Today, my imaginary readers, we improve our optical flow dramatically. Lets see, what our algorithm produces for images that have more than 1-pixel shifts.

I0	I1
OF results:

You can see, that the algorithm cannot deal with too large displacements. Even with multiple warps.
Lets apply multiscale scheme now. We need to construct image pyramid:

#from flow_huber_py import construct_image_pyramid
def construct_image_pyramid(I, pyrlevels, pyrfactor):
    factor = 2. ** .5
    smooth_sigma = (1. / pyrfactor) ** .5 / factor
    pyr = []
    tmp = I
    pyr.append(I) # add original image to pyramid
    for m in range(pyrlevels - 1):
        shape = (numpy.array(tmp.shape) * pyrfactor).astype('int32')

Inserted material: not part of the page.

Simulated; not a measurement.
{"property": "segregation of a dopant, solute or vacancy to a planar fault", "host": "GaN", "host_structure": "wurtzite", "fault": "inversion domain boundary of the type IDB* on (1 0 -1 0)", "guest": "As on a site of N, neutral", "series": ["Guests on sites of N at the inversion domain boundary of the type IDB* on (1 0 -1 0) in wurtzite GaN"], "definition": "A segregation energy is that of the cell with the guest at a site, less that with it at the reference, 7.4 Å from the fault's middle. A negative one means that the fault binds the guest. The two elements change places across the boundary, and one side is shifted by c/2, so that as built no like atoms bond. The record is for this charge alone, which needn't be the stable one.", "method": "r²SCAN, with plane waves and PAW, in a fixed periodic cell of 288 sites, in which the faults lie 17 Å apart and the guest 9.6 Å from its images. The learned potential PET-MAD, which knows no charge, relaxed 24 starts, with the guest or its neighbours pushed off each site. r²SCAN relaxed every atom, from each ideal site, shaken and without symmetry. The plane waves faded out smoothly about a cutoff of 510 eV, with Gaussian smearing of 0.01 eV, and energies are taken to zero width. The k-mesh was 2×2×1, shifted off Γ. The DFT code's search for lower electronic states ran on each final structure, and included magnetic ones. HSE06 and PBEsol repeated the main sites as single points on r²SCAN's structures, at 480 and 480 eV. The structures were scaled by 1.000 for PBEsol, which brings the pure host to that functional's own volume. There is no spin–orbit coupling, and no vibration or temperature. Neighbours are listed out to 2.37 Å, or to 1.22 times the nearest one's distance if that is more.", "known_errors": "No segregation energy has been checked against a measurement. Wider or longer cells moved ten guests' energies by 0.003 eV (3%) on average, and at most by 0.019. A search with about three times the starts, and harder shakes, changed one of 32 cases drawn at random by over 0.01 eV: an interstitial H, by 0.08. None of those guests had a lone pair.", "segregation_energy_on_the_site_nearest_the_fault's_middle_eV": {"r2SCAN": 0.182, "HSE06": 0.206, "PBEsol": 0.155}, "agreement": "The methods agree on the sign. They span 0.051, or 28% of their mean size.", "lowest_site_near_the_fault": {"height_ang": -3.7, "segregation_energy_eV": {"r2SCAN": -0.024, "HSE06": -0.025, "PBEsol": -0.023}}, "sites": [{"height_ang": -0.97, "segregation_energy_eV": {"r2SCAN": 0.182, "HSE06": 0.206, "PBEsol": 0.155}, "r2SCAN": {"without_the_guest": {"neighbours_ang": "2 Ga at 1.925, 1 Ga at 1.948, 1 Ga at 1.982", "bader_charge_e": -1.68}, "neighbours_ang": "2 Ga at 2.233, 1 Ga at 2.254, 1 Ga at 2.326", "move_off_the_site_ang": 0.18, "bader_charge_e": -1.07, "gap_on_a_mesh_that_misses_the_band_edges_eV": 2.94}}, {"height_ang": -1.87, "segregation_energy_eV": {"r2SCAN": 0.114, "HSE06": 0.123, "PBEsol": 0.119}, "r2SCAN": {"without_the_guest": {"neighbours_ang": "2 Ga at 1.928, 1 Ga at 1.945, 1 Ga at 1.953", "bader_charge_e": -1.67}, "neighbours_ang": "2 Ga at 2.233, 1 Ga at 2.254, 1 Ga at 2.267", "move_off_the_site_ang": 0.06, "bader_charge_e": -1.0, "gap_on_a_mesh_that_misses_the_band_edges_eV": 3.04}}, {"height_ang": -3.7, "segregation_energy_eV": {"r2SCAN": -0.024, "HSE06": -0.025, "PBEsol": -0.023}, "r2SCAN": {"without_the_guest": {"neighbours_ang": "2 Ga at 1.944, 1 Ga at 1.950, 1 Ga at 1.955", "bader_charge_e": -1.67}, "neighbours_ang": "2 Ga at 2.248, 2 Ga at 2.265", "move_off_the_site_ang": 0.04, "bader_charge_e": -1.03, "gap_on_a_mesh_that_misses_the_band_edges_eV": 3.02}}, {"height_ang": -4.62, "segregation_energy_eV": {"r2SCAN": 0.003}, "r2SCAN": {"without_the_guest": {"neighbours_ang": "3 Ga at 1.945, 1 Ga at 1.955", "bader_charge_e": -1.67}, "neighbours_ang": "2 Ga at 2.247, 1 Ga at 2.257, 1 Ga at 2.263", "move_off_the_site_ang": 0.04, "bader_charge_e": -1.02, "gap_on_a_mesh_that_misses_the_band_edges_eV": 3.06}}, {"height_ang": -6.46, "segregation_energy_eV": {"r2SCAN": -0.003}, "r2SCAN": {"without_the_guest": {"neighbours_ang": "3 Ga at 1.946, 1 Ga at 1.953", "bader_charge_e": -1.67}, "neighbours_ang": "2 Ga at 2.247, 1 Ga at 2.256, 1 Ga at 2.263", "move_off_the_site_ang": 0.04, "bader_charge_e": -1.02, "gap_on_a_mesh_that_misses_the_band_edges_eV": 3.04}}, {"height_ang": -7.37, "role": "the reference", "stands_at_eV": 0.0, "r2SCAN": {"without_the_guest": {"neighbours_ang": "3 Ga at 1.945, 1 Ga at 1.954", "bader_charge_e": -1.67}, "neighbours_ang": "2 Ga at 2.247, 1 Ga at 2.256, 1 Ga at 2.263", "move_off_the_site_ang": 0.04, "bader_charge_e": -1.02, "gap_on_a_mesh_that_misses_the_band_edges_eV": 3.05}}], "relaxation_volume_at_the_reference_from_the_cell's_pressure_r2SCAN_ang3": 17.3, "clean_fault_r2SCAN": {"energy_mJ_per_m2": 323, "expansion_along_the_normal_ang": 0.044, "volume_for_each_site_ang3": 11.41}, "perfect_crystal_r2SCAN": {"space_group": "P6_3mc (186)", "unstrained_cell_to_which_the_indices_refer": {"a_ang": 3.184, "b_ang": 3.184, "c_ang": 5.184, "alpha": 90.0, "beta": 90.0, "gamma": 120.0}, "bulk_modulus_at_fixed_shape_and_sites_GPa": 197, "unstrained_gap_eV": 2.37}, "structures_r2SCAN": {"about": "The atoms are those nearest the guest, in Å from it, with z along the fault's normal.", "cell_ang": [[9.551, 0.0, 0.0], [0.0, 10.369, 0.0], [0.0, 0.0, 33.174]], "at_a_height_of_-0.97_ang": ["As 0.000 0.000 0.000", "Ga -1.847 -0.584 -1.110", "Ga 1.847 -0.584 -1.110", "Ga 0.000 0.360 2.225", "Ga 0.000 2.326 -0.009", "Ga 0.000 -2.980 -0.093", "N 0.000 2.325 1.975", "N -1.654 -2.511 -1.028", "N 1.654 -2.511 -1.028", "N 3.241 0.174 -0.054", "N -3.242 0.174 -0.054", "N -1.640 0.157 -2.881", "N 1.640 0.157 -2.881", "N -1.639 -0.361 2.904", "N 1.638 -0.361 2.904", "N -1.610 2.828 -0.962", "N 1.610 2.828 -0.962", "N 0.000 -2.944 1.874"], "at_the_reference": ["As 0.000 0.000 0.000", "Ga 1.811 -0.771 1.085", "Ga -1.811 -0.771 1.085", "Ga 0.000 -0.772 -2.119", "Ga 0.000 2.263 0.016", "Ga 0.000 -3.211 0.015", "N 3.238 -0.026 0.020", "N -3.238 -0.026 0.020", "N 0.000 2.659 -1.884", "N 1.636 2.662 0.971", "N -1.636 2.662 0.971", "N 1.632 -0.032 -2.848", "N -1.632 -0.032 -2.848", "N 0.000 -2.699 -1.890", "N 1.638 -2.699 0.976", "N 1.642 -0.029 2.867", "N -1.638 -2.699 0.976", "N -1.642 -0.029 2.867"]}, "run_times": ["r²SCAN relaxation of the perfect crystal, in the DFT code (4 atoms): 12 s on 8 vCPUs (AMD EPYC).", "a search of a boundary's structures on the learned potential PET-MAD (48 atoms): 48 s on 16 vCPUs (AMD EPYC).", "r²SCAN relaxation of a fault, with single points of it and of the perfect crystal, in the DFT code (48 atoms): 442 s on 16 vCPUs (AMD EPYC).", "a search of a guest's sites and forms on the learned potential PET-MAD (288 atoms): 329 s on 16 vCPUs (AMD EPYC).", "r²SCAN runs of the wide cell without a guest, in the DFT code, 2 runs (288 atoms): 24 to 311 s each on 16 vCPUs (AMD EPYC, Intel Xeon).", "r²SCAN relaxation and single point of a guest at one site, in the DFT code, 6 runs (288 atoms): 690 to 1,513 s each on 16 vCPUs (AMD EPYC, Intel Xeon).", "a step, with no result as it ran out of memory: 9,099 s on 32 vCPUs (AMD EPYC 9755).", "HSE06 single points on r²SCAN's structures, in the DFT code (288 atoms): 12,292 s on 60 vCPUs (Intel Xeon).", "PBEsol search for the perfect crystal's volume, in the DFT code (4 atoms): 4 s on 8 vCPUs (AMD EPYC).", "PBEsol single points on r²SCAN's structures, in the DFT code, 4 runs (288 atoms): 315 to 774 s each on 16 vCPUs (AMD EPYC, AMD EPYC 9755, Intel Xeon, Intel Xeon 6975P-C)."]}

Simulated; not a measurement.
{"series": "A free film of polar orthorhombic (Pca2₁) ZrO2 with (001) faces, 6 layers of cations thick, at its crystal's own lattice, with n × (F⁻ added on the polarisation's positive face and O replaced by F on its negative one) in the cell", "what_changes": "the number n", "about": "These values are gathered from the members' own records, and the series may have further members that aren't given here. A pair of members is compared in the methods that have both. The methods disagree on it if two put it in opposite orders, each by more than any stated margin, and it's otherwise too close to tell if one is within that margin. Signs are counted likewise. A percentage is null where the mean size is within the margin. Agreement between methods doesn't show that they're right.", "quantities": [{"quantity": "the film's energy over the compound's usual crystal, against free HF and H2O at 0 K, in meV per cation", "methods_and_checks": ["Single points, in VASP unless another code is named, on r²SCAN+rVV10 structures that the learned potential PET-MAD searched, at 0 K with static nuclei. One-shot HSE06 is HSE06's energy and levels on r²SCAN+rVV10's orbitals, without self-consistency. It hasn't been checked against measurements. A search with twice the effort, from another seed, found a lower form, by over 0.02 J/m², in 4 of 34 films with an ending or moved ions that keep their phase. The largest gain was 0.09 J/m², or 8% of their mean surface energy."], "members": [{"member": "n = 1", "r²SCAN+rVV10": 366.3, "r²SCAN": 325.4, "PBEsol": 320.2, "LDA": 346.2, "one-shot HSE06": 324.8, "HSE06": 324.5}, {"member": "n = 2", "note": "It has left its phase, as it was cut, and its middle fits the monoclinic (P2₁/c) crystal.", "r²SCAN+rVV10": 21.6, "r²SCAN": -26.0, "PBEsol": -4.7, "LDA": 5.7, "one-shot HSE06": -22.0, "HSE06": -22.3}], "agreement": {"margin": 3.0, "all methods": {"on_each_member's_sign": {"agree": 1, "disagree": 1}, "on_each_pair's_order": {"agree": 1, "disagree": 0}}, "r²SCAN against r²SCAN+rVV10": {"on_each_member's_sign": {"agree": 1, "disagree": 1}, "on_each_pair's_order": {"agree": 1, "disagree": 0}, "mean_difference": -44.3, "mean_absolute_difference_as_percent_of_the_mean_size": 22.8, "mean_absolute_difference_in_changes_between_members_as_percent_of_their_mean_size": 1.9}, "PBEsol against r²SCAN+rVV10": {"on_each_member's_sign": {"agree": 1, "disagree": 1}, "on_each_pair's_order": {"agree": 1, "disagree": 0}, "mean_difference": -36.2, "mean_absolute_difference_as_percent_of_the_mean_size": 18.7, "mean_absolute_difference_in_changes_between_members_as_percent_of_their_mean_size": 5.7}, "LDA against r²SCAN+rVV10": {"on_each_member's_sign": {"agree": 2, "disagree": 0}, "on_each_pair's_order": {"agree": 1, "disagree": 0}, "mean_difference": -18.0, "mean_absolute_difference_as_percent_of_the_mean_size": 9.3, "mean_absolute_difference_in_changes_between_members_as_percent_of_their_mean_size": 1.2}, "one-shot HSE06 against r²SCAN+rVV10": {"on_each_member's_sign": {"agree": 1, "disagree": 1}, "on_each_pair's_order": {"agree": 1, "disagree": 0}, "mean_difference": -42.5, "mean_absolute_difference_as_percent_of_the_mean_size": 21.9, "mean_absolute_difference_in_changes_between_members_as_percent_of_their_mean_size": 0.6}, "HSE06 against r²SCAN+rVV10": {"on_each_member's_sign": {"agree": 1, "disagree": 1}, "on_each_pair's_order": {"agree": 1, "disagree": 0}, "mean_difference": -42.9, "mean_absolute_difference_as_percent_of_the_mean_size": 22.1, "mean_absolute_difference_in_changes_between_members_as_percent_of_their_mean_size": 0.6}}}, {"quantity": "the film's gap, in eV", "methods_and_checks": ["Single points, in VASP unless another code is named, on r²SCAN+rVV10 structures that the learned potential PET-MAD searched, at 0 K with static nuclei. One-shot HSE06 is HSE06's energy and levels on r²SCAN+rVV10's orbitals, without self-consistency. The crystals' ionisation energies in HSE06, one-shot or self-consistent, against 9 from photoemission on oxides and GaN: 7% off on average (our mark is 10%), and 3 are too large in size; the changes between them are 71% off (mark 50%), and 24 of 27 go the right way. This missed our marks. A search with twice the effort, from another seed, found a lower form, by over 0.02 J/m², in 4 of 34 films with an ending or moved ions that keep their phase. The largest gain was 0.09 J/m², or 8% of their mean surface energy. One-shot gaps are wider than self-consistent ones by 10% in TiO2, 33% in CeO2, and within 5% of them in our other compounds that had both."], "members": [{"member": "n = 1", "r²SCAN+rVV10": 3.53, "one-shot HSE06": 4.77, "HSE06": 4.73}, {"member": "n = 2", "note": "It has left its phase, as it was cut, and its middle fits the monoclinic (P2₁/c) crystal.", "r²SCAN+rVV10": 4.15, "one-shot HSE06": 5.34, "HSE06": 5.24}], "agreement": {"margin": 0.05, "all methods": {"on_each_member's_sign": {"agree": 2, "disagree": 0}, "on_each_pair's_order": {"agree": 1, "disagree": 0}}, "one-shot HSE06 against r²SCAN+rVV10": {"on_each_member's_sign": {"agree": 2, "disagree": 0}, "on_each_pair's_order": {"agree": 1, "disagree": 0}, "mean_difference": 1.21, "mean_absolute_difference_as_percent_of_the_mean_size": 31.6, "mean_absolute_difference_in_changes_between_members_as_percent_of_their_mean_size": 8.1}, "HSE06 against r²SCAN+rVV10": {"on_each_member's_sign": {"agree": 2, "disagree": 0}, "on_each_pair's_order": {"agree": 1, "disagree": 0}, "mean_difference": 1.15, "mean_absolute_difference_as_percent_of_the_mean_size": 29.8, "mean_absolute_difference_in_changes_between_members_as_percent_of_their_mean_size": 17.7}}}, {"quantity": "the vacuum's level beside the polarisation's negative face, over that beside its positive one, in eV", "methods_and_checks": ["Single points, in VASP unless another code is named, on r²SCAN+rVV10 structures that the learned potential PET-MAD searched, at 0 K with static nuclei. One-shot HSE06 is HSE06's energy and levels on r²SCAN+rVV10's orbitals, without self-consistency. It hasn't been checked against measurements. A search with twice the effort, from another seed, found a lower form, by over 0.02 J/m², in 4 of 34 films with an ending or moved ions that keep their phase. The largest gain was 0.09 J/m², or 8% of their mean surface energy."], "members": [{"member": "n = 1", "r²SCAN+rVV10": 1.08, "r²SCAN": 1.08, "PBEsol": 1.02, "LDA": 1.03}, {"member": "n = 2", "note": "It has left its phase, as it was cut, and its middle fits the monoclinic (P2₁/c) crystal.", "r²SCAN+rVV10": 0.0, "r²SCAN": 0.0, "PBEsol": 0.0, "LDA": 0.0}], "agreement": {"margin": 0.05, "all methods": {"on_each_member's_sign": {"agree": 1, "disagree": 0, "too_close_to_tell": 1}, "on_each_pair's_order": {"agree": 1, "disagree": 0}}, "r²SCAN against r²SCAN+rVV10": {"on_each_member's_sign": {"agree": 1, "disagree": 0, "too_close_to_tell": 1}, "on_each_pair's_order": {"agree": 1, "disagree": 0}, "mean_difference": 0.0, "mean_absolute_difference_as_percent_of_the_mean_size": 0.0, "mean_absolute_difference_in_changes_between_members_as_percent_of_their_mean_size": 0.0}, "PBEsol against r²SCAN+rVV10": {"on_each_member's_sign": {"agree": 1, "disagree": 0, "too_close_to_tell": 1}, "on_each_pair's_order": {"agree": 1, "disagree": 0}, "mean_difference": -0.03, "mean_absolute_difference_as_percent_of_the_mean_size": 5.6, "mean_absolute_difference_in_changes_between_members_as_percent_of_their_mean_size": 5.6}, "LDA against r²SCAN+rVV10": {"on_each_member's_sign": {"agree": 1, "disagree": 0, "too_close_to_tell": 1}, "on_each_pair's_order": {"agree": 1, "disagree": 0}, "mean_difference": -0.025, "mean_absolute_difference_as_percent_of_the_mean_size": 4.6, "mean_absolute_difference_in_changes_between_members_as_percent_of_their_mean_size": 4.6}}}]}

        idx, idy = np.meshgrid(np.arange(shape[1]), np.arange(shape[0]))
        idx = idx *tmp.shape[1] / shape[1].astype('float32')
        idy = idy *tmp.shape[0] / shape[0].astype('float32')

        filt1 = scipy.ndimage.filters.gaussian_filter(tmp, smooth_sigma, order=0, output=None, mode='reflect', cval=0.0, truncate=2.0)
        filt1r = interp2linear(filt1, idx, idy,)

        tmp = filt1r
        pyr.append(filt1r)
    return pyr

Construct our pyramid with 2 layers:

pyrfactor = .7
pyrlevels = 1

I0pyr = construct_image_pyramid(I0, pyrlevels, pyrfactor)
I1pyr = construct_image_pyramid(I1, pyrlevels, pyrfactor)

Let the show begin:

import scipy.ndimage

for level in range(pyrlevels - 1, -1, -1):
    M, N = I0pyr[level].shape
    if level == pyrlevels - 1:
        print "asdasd"
        u = numpy.zeros_like(I0pyr[level])
        v = numpy.zeros_like(I0pyr[level])
    else:
        rescale_v, rescale_u = numpy.array([M, N], dtype='float32') / I0pyr[level + 1].shape
        u = scipy.ndimage.zoom(u, [rescale_v, rescale_u], order=3) * rescale_u
        v = scipy.ndimage.zoom(v, [rescale_v, rescale_u], order=3) * rescale_v
        if u.shape != I0pyr[level].shape or v.shape != I0pyr[level].shape:
            raise Exception("Resize failed during transition to higher levels. Need better resize implementation.")

    u0, v0 = u.copy(), v.copy()
    
    I0_ = I0pyr[level]
    I1_ = I1pyr[level]
    
    print I1_.shape, u0.shape, I0pyr[level].shape
    wrpr = Warper( I0_.shape, u0, v0, I0_, I1_, 
              train_function = TrainFunctionTV(u0, v0, rate=0.1, num_steps = 1000, alpha = 0.1), display=0)
    warps = 10
    for i in range(warps):
        wrpr.warp()
    u, v = wrpr.u, wrpr.v
    

    plt.figure()
    plt.subplot(1,2,1)
    plt.imshow( I0pyr[level])
    plt.quiver( u, v, scale_units='xy', angles='xy', scale = 1., color='g')
    plt.subplot(1,2,2)
    plt.imshow( I1pyr[level])

OF results:

Now optical flow is much more adequate.